* EXERCISE BRIEF
Take the data below and copy exactly the lines starting at the one with "μ_spin 1.766 μB" and finishing at the one with "positive) 0.723 N/m", both included.

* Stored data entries
↓↓↓

{"compound": "monoclinic AsBiS6Sb2", "space_group": "Cm", "method": "r2SCAN+D3(BJ)", "V/N [Å3/atom]": 24.9}
{"compound": "orthorhombic B2FeNi", "space_group": "Pmc21", "system": "(010) surface, 11.7-Å-thick slab", "method": "GGA-PBEsol", "remark": "doubtful", "DOS within ~0.2 eV of E_F [states/eV per atom]": 0.648}
{"compound": "orthorhombic NiSi2Ti", "space_group": "Pmn21", "system": "(100) surface, 5.7-Å-thick slab", "method": "r²SCAN", "workfunction [eV]": 4.48}
{"compound": "wurtzite gallium monoarsenide", "space_group": "P63mc", "system": "(11-20) surface, 8.1-Å-thick slab", "experiment": "GaAs (F-43m): electron affinity 4.07 eV (300 K)", "method": "GGA-PBE", "electron affinity χ [eV]": 3.81}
Calculated properties

* MgCd2HgSe4 (Pmm2): PBE m_e* 0.06 mₑ
* Cd2AsBr, two-dimensional crystal, in-plane uniaxial ε = +0.8%, ⊥ shortest lattice translation: PBE mean nearest-neighbour distance 2.660 angstrom, separation of the outermost nuclei along the surface normal 3.920 angstrom, maximum first-shell bond length around bromine 2.917 angstrom
* TaNb2MoCo8 (P3m1): r2SCAN+rVV10 electronic density of states near the Fermi level (within about 0.4 eV) 1.155 states/eV per atom, spin polarization ratio near the Fermi energy -25.37 %, largest local spin magnetic moment μ_spin 1.766 μB
* AsAl2BN4 (Pm), +1.5% biaxial strain in the (001) plane, other dimensions held: PBE calculated E_g^dir 2.306 eV
* Ti3Mo3C2N4 (P-3m1): PET-MAD-S 1.6 (machine-learned potential) compression modulus 280 GPa
* NbCrSi (P-62m): PBE atomic volume 14 Å³/atom
* WMo3Se8 (P-6m2), +1.5% shear strain between [0001] and [11-20]: PBE+D3(BJ) mean nearest-neighbour distance 2.527 angstrom, minimum distance from Mo to its nearest neighbors 2.525 angstrom, maximum first-shell bond length around molybdenum 2.527 angstrom
* L12 FeNi3 (Pm-3m), +1.5% uniaxial deformation along [001]: WC (remark: doubtful: it includes the strain energy of another functional's geometry) energy relative to the unstrained structure 1.190 meV per atom
* hexagonal Ni2In (P63/mmc), at 3 GPa: vdW-DF-cx (remark: doubtful: the average over energy may be far from the value at the Fermi level itself, and can even change the other way) electronic density of states near the Fermi level (within about 0.2 eV) 0.679 states/eV per atom
* In2AlP3 (P3m1): PBEsol ρ 4.090 g/cc, mean nearest-neighbour distance 2.449 angstrom, a 4.058 angstrom, c-axis length 9.951 angstrom, average distance from the P site to its 4 nearest neighbors 2.487 angstrom
* WTiO4 (P21/c), +1% uniaxial deformation along [100]: PBE maximum first-shell bond length around titanium 2.048 angstrom, average Poisson strain -0.294 %
* In4TeSeS2, two-dimensional crystal, in-plane uniaxial ε = +2%, ⊥ shortest lattice translation: SevenNet-0 (machine-learned potential) energy relative to the unstrained structure 1.600 meV per atom, uniaxial stress (tension positive) 0.723 N/m
* Hf3TaS6Se2, two-dimensional crystal, ε_biax = +6% in plane: PBE+rVV10L electronic density of states near the Fermi level (within about 0.2 eV) 0.426 states/eV per atom
* SrAgAs (P63/mmc), +2.4% [1-100] uniaxial strain, lateral dimensions fixed: LDA (remark: doubtful: differences from other cells or methods may come from unequal k-meshes, smearings or other settings) minimum optical phonon frequency ω_min at the Γ point (imaginary modes negative) 43.63 cm-1
* hcp magnesium (P63/mmc), pressurized to 1 GPa: r²SCAN ρλ along the c-axis 9.561 10⁻¹⁶ Ω m²
* wurtzite ZnTe (P63mc): PBE+D3(BJ) calculated energy gap 1.1 eV [expt.: ZnTe (P63mc): band gap = 2.3 eV (nanostructure, micro-photoluminescence of single nanowires at room temperature)]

↑↑↑

* WORKED SOLUTION
* TaNb2MoCo8 (P3m1): r2SCAN+rVV10 electronic density of states near the Fermi level (within about 0.4 eV) 1.155 states/eV per atom, spin polarization ratio near the Fermi energy -25.37 %, largest local spin magnetic moment μ_spin 1.766 μB
* AsAl2BN4 (Pm), +1.5% biaxial strain in the (001) plane, other dimensions held: PBE calculated E_g^dir 2.306 eV
* Ti3Mo3C2N4 (P-3m1): PET-MAD-S 1.6 (machine-learned potential) compression modulus 280 GPa
* NbCrSi (P-62m): PBE atomic volume 14 Å³/atom
* WMo3Se8 (P-6m2), +1.5% shear strain between [0001] and [11-20]: PBE+D3(BJ) mean nearest-neighbour distance 2.527 angstrom, minimum distance from Mo to its nearest neighbors 2.525 angstrom, maximum first-shell bond length around molybdenum 2.527 angstrom
* L12 FeNi3 (Pm-3m), +1.5% uniaxial deformation along [001]: WC (remark: doubtful: it includes the strain energy of another functional's geometry) energy relative to the unstrained structure 1.190 meV per atom
* hexagonal Ni2In (P63/mmc), at 3 GPa: vdW-DF-cx (remark: doubtful: the average over energy may be far from the value at the Fermi level itself, and can even change the other way) electronic density of states near the Fermi level (within about 0.2 eV) 0.679 states/eV per atom
* In2AlP3 (P3m1): PBEsol ρ 4.090 g/cc, mean nearest-neighbour distance 2.449 angstrom, a 4.058 angstrom, c-axis length 9.951 angstrom, average distance from the P site to its 4 nearest neighbors 2.487 angstrom
* WTiO4 (P21/c), +1% uniaxial deformation along [100]: PBE maximum first-shell bond length around titanium 2.048 angstrom, average Poisson strain -0.294 %
* In4TeSeS2, two-dimensional crystal, in-plane uniaxial ε = +2%, ⊥ shortest lattice translation: SevenNet-0 (machine-learned potential) energy relative to the unstrained structure 1.600 meV per atom, uniaxial stress (tension positive) 0.723 N/m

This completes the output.